As foreclosures skyrocketed, that process became clogged by the sheer volume of cases coming in — 7,000 per month in Miami-Dade alone in early 2010. Boxes of old case files piled up at the county clerk’s offices, and cases spent months waiting to go to auction at the county courthouse.

With more than 110,000 pending auctions and a closeout rate of about 400 auctions per week, the crisis outgrew the capability of the courthouse, said Miami-Dade County Clerk Harvey Ruvin.

Last January, Miami-Dade and Broward counties moved their auction system from the courthouse to the Internet, more than quadrupling the number of cases they could handle per week.

“Going online with the foreclosures was an important piece in terms of helping to move things through the process so that we could help globalize the distressed market in South Florida,” Ruvin said.

The backlog has been cut nearly in half, Ruvin said, but it still remains far above traditional levels.

HOMEOWNERS

In the meantime, the length of time it took for banks to close a foreclosure case has grown steadily to its current average of 16 months nationwide and 20 months in Florida, according to Lender Processing Services.

In South Florida, where nearly half of all homeowners owe more on their homes than they are worth, 20 months of rent-free living adds an incentive for borrowers to voluntarily stop paying their mortgages.

The impact is felt by non-distressed homeowners as well, since growing numbers of foreclosures in the neighborhood drag down home values.
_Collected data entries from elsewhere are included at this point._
At the EAM (force field) level, CoPdNi5 (space group R3m) (remark: without LO-TO splitting) shows a highest Γ-point phonon frequency of 308 1/cm.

DFT results

When CaInF5 (#15) is calculated with r2SCAN, the mean atomic volume is 11.8 Å^3/atom.
Measurements on Ag4HgGe2S7 (Cc) find a volume of 22.32 Å³/atom (diffraction). When Ag4HgGe2S7 (#9) is calculated with r2SCAN, the mean atomic volume is 22.7 Å^3/atom.
When LiC5H3O4N2·H2O (P1) is measured, the volume is 9.52 Å³/atom (110 K, diffraction). When LiC5H3O4N2·H2O (P1) is calculated with r2SCAN, the mean atomic volume is 9.7 Å^3/atom.
We ran r2SCAN on NdEuMn4Ge4 (P4/mmm) and found that its mean atomic volume is 19.1 Å^3/atom.
As measured, MgP4 (P21/c) has a volume of 19.46 Å³/atom (diffraction). We ran r2SCAN on MgP4 (P21/c) and found that its mean atomic volume is 19.7 Å^3/atom.
When LiSi3P3 (#26) is calculated with r2SCAN, the mean atomic volume is 19.5 Å^3/atom.
We ran r2SCAN on AuGaO2 (P63/mmc) and found that its mean atomic volume is 12.0 Å^3/atom.
When Sr2Ru3O8 (#12) is calculated with r2SCAN, the mean atomic volume is 13.8 Å^3/atom.
When V5SiC2 (#140) is calculated with r2SCAN, the mean atomic volume is 10.6 Å^3/atom.
In experiments on CuMnO2 (C2/m), the volume is 11.38 Å³/atom (diffraction). When crednerite (CuMnO2) is calculated with r2SCAN, the mean atomic volume is 11.4 Å^3/atom.
We ran r²SCAN+rVV10 on In5P3S3 (#8) and found that its mean atomic volume is 26.0 Å^3/atom.
We ran r2SCAN on SrW2O6 (#12) and found that its mean atomic volume is 14.0 Å^3/atom.
In the lab, CaGaGe (P63/mmc) shows a volume of 22.31 Å³/atom (diffraction). When CaGaGe (#194) is calculated with r2SCAN, the mean atomic volume is 22.1 Å^3/atom.
We ran r²SCAN+U on ZnCrF5 (#15) and found that its mean atomic volume is 12.1 Å^3/atom.
When YScSi2O7 (P2/c) is calculated with r2SCAN, the mean atomic volume is 12.3 Å^3/atom.
When TiFeNi14 (#123) is calculated with r2SCAN, the mean atomic volume is 10.8 Å^3/atom.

Calculated properties

Task: estimate the r2SCAN+rVV10 result for rhombohedral NaRb2TlBr6 (space group R-3).
Answer: theoretical band gap 1.67 eV

Task: estimate the AM05 result for TiAg2 (space group P4/nmm).
Answer: density of states within about 0.2 eV of the Fermi level 0.551 states/eV per atom

Q: What does SevenNet-l3i5 (machine-learned potential) give for monoclinic SrSnP2O8 (space group C2/m)?
A: The volume is 13.9 Å³ per atom.
As measured, SrSnP2O8 (C2/c) has a volume of 13.23 Å³/atom (293 K, diffraction).

Q: What does r2SCAN+rVV10 give for r-boron nitride (+1% uniaxial strain along [11-20]) (remark: doubtful: two programs disagree under rev-vdW-DF2)?
A: The lattice thermal conductivity along the c axis at 300 K is 11.95 W/(m K).
Measurements on unstrained BN (hexagonal (α-BN), P63/mmc) find a thermal conductivity of 2.9 W/(m K) (along c).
- orthorhombic Ca1 In2 Ir1 (Cmcm): DFT (PBEsol) volume per atom 21.8 Å³/atom
- monoclinic Mo3 Si4 Ti2 (P21/c), (100) slab, 12.3 Å film: AM05 (remark: doubtful: it includes the strain energy of another functional's geometry) surface formation energy 2.19 J/m2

TlCdSb in Pnma, (010) surface, 4.9 Å film | DFT-r2SCAN | electron affinity (EA): 3.47 eV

Computed values

a-InGaZnO4 at a low density of 5.24 g/cm³, O atom (bonded to 1 In and 2 Ga; 3.96 Å from the defect) at an O vacancy holding two H (charge +2; as one H on metal and a hydroxyl; the missing O was bonded to 2 Ga and 1 Zn; nearest metals Ga at 1.9 Å, Ga at 1.9 Å, Zn at 2.6 Å, In at 3.6 Å and Ga at 3.8 Å) / r2SCAN (remark: not checked against measurements; a learned potential made the glass; without the cell's charged background, about 0.2 eV higher per unit of positive charge; with the core hole its sign may differ) / initial-state O 1s binding-energy shift (relative to its element's mean in the defect-free film): 0.52 eV / initial-state O 1s binding-energy shift (relative to the same atom without the defect): 0.12 eV
gas-phase protolysis Pt(CH3)2(cod) + CH3OH → Pt(CH3O)(CH3)(cod) + CH4, cod: 1,5-cyclooctadiene / r2SCAN-D4//ωB97X-D3(BJ) (remark: the same calculation in ωB97M-V missed its lab check on transition metals' reaction enthalpies) / reaction enthalpy at 298 K: -41.3 kJ/mol
Zn in place of one Ti atom 1.3 Å below the Al-terminated Al3Ti(110) surface, Zn relaxes off the site / RPBE on rescaled rev-vdW-DF2 geometries (remark: the same calculation in rev-vdW-DF2 missed its lab check on pure metals) / substitution energy (Zn taken from solid Zn, Ti returned to solid Ti): 1.58 eV / segregation energy (from the like site 4.0 Å deep, negative if this site is favored): -0.09 eV
clean cobalt (0001) surface, ordered monolayer of the thiol C11H24S (R-SH → RS* + ½ H2, R = undecyl), 3.81 molecules per nm², 1 per cell / optB88-vdW on rev-vdW-DF2 geometries (remark: this kind of calculation missed its lab check; such changes were mostly too negative; noisy by about 0.05 eV) / change in work function on coating: -1.71 eV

Calculated properties

| Compound | Symmetry | Method | Result |
|---|---|---|---|
| rhombohedral Mn$_{3}$O$_{8}$Ti | #166 | HSE06 hybrid DFT | calculated E$_{g}$ 3.23 eV |
| triclinic C$_{16}$H$_{14}$ClNO$_{4}$ | #2 | r2SCAN+rVV10 | electron effective mass m$_{e}$* along the b direction 2.9 m0; m$_{e}$* at 24° from [111] 38 m0 |
| monoclinic PtSi$_{2}$Ti$_{2}$ | #12 | r2SCAN meta-GGA | D(E$_{F}$) with spin-orbit interaction 0.58 per eV per atom; cohesive energy including spin-orbit coupling 5.62 eV/atom |
| triclinic InSe$_{3}$ | #1 | r2SCAN+rVV10 | elastic constant C$_{24}$ 0.8 GPa; elastic constant C$_{25}$ -2.1 GPa; elastic constant C$_{26}$ 0.0 GPa; elastic constant C$_{34}$ -3.5 GPa; elastic constant C$_{35}$ 0.0 GPa; elastic constant C$_{36}$ -2.3 GPa |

Simulation summary

r2SCAN+U gives FeIrLi4O6 in C2, #5 a sizes of spin moments (with spin-orbit coupling, Fe) of 3.93 μB and a sizes of spin moments (with spin-orbit coupling, Ir) of 0.70 μB.

r²SCAN predicts that Ag6BaY5 in Cmmm, #65 has a mean Bader charge (Ba) of 1.05 e, a mean Bader charge (Y) of 1.58 e and a mean Bader charge (Ag) of -1.49 e.

r²SCAN predicts that LiRa2IO6 in Fm-3m has a r2SCAN gap without the coupling of 2.88 eV.

r²SCAN predicts that Mo3NbV in Cmcm, #63 has a mean Bader basin volume (Nb) of 14.6 Å³, a mean Bader basin volume (V) of 11.1 Å³ and a mean Bader basin volume (Mo) of 17.3 Å³.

First-principles data

r2SCAN-D4//rev-vdW-DF2 run on solid Rh(hfac)3, molecular solid, P21/c, 4 f.u. per primitive cell, assumed isostructural with the chromium analogue (remark: the same calculation in rev-vdW-DF2 missed its lab check on differences between like compounds) finished: static sublimation energy (no vibrations) = 125.1 kJ/mol, sublimation enthalpy at 298 K (estimated as the static energy minus 2RT) = 120.1 kJ/mol, D4 dispersion part of the static sublimation energy = 79.6 kJ/mol
HSE06 on r2SCAN geometries run on amorphous-phase InGaZnO4, In atom (bonded to 5 O; 3.53 Å from the defect) at an O vacancy holding two H (charge 0; as two H on metals; the missing O was bonded to 2 In and 1 Zn; nearest metals In at 2.0 Å, In at 2.4 Å, Zn at 3.2 Å, Ga at 3.3 Å and Ga at 3.6 Å) (remark: such values missed their lab check, which had only other elements; a learned potential made the glass) finished: quadrupole coupling C_Q of ¹¹⁵In = 257 MHz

Sellers of non-distressed homes found that buyers preferred to buy foreclosures or homes worth less than their mortgage amounts in 2010, when about 50 percent of South Florida sales involved distressed properties. To compete, sellers have had to slash prices significantly, steepening South Florida’s historic decline in home values.

OTHERS

The housing collapse pulled the rug from under a number of other organizations, and many of them are only now beginning to regain their footing.

Declines in home values sparked a record-setting spike in property tax appeals for county value adjustment boards. Homeowners filed more than 140,000 property assessment appeals in Miami-Dade County and another 34,000 in Broward for the 2009 tax year. Huge backlogs piled up for the value adjustment boards, and the average wait time for a homeowner to get an appeal hearing has grown to about two years in Miami-Dade. Last year’s appeals likely won’t be heard until late this year, county officials said. Before the housing boom and crash, value adjustment boards were staffed for only a modest number of appeals — petitions averaged less than 20,000 per year between 2001 and 2005.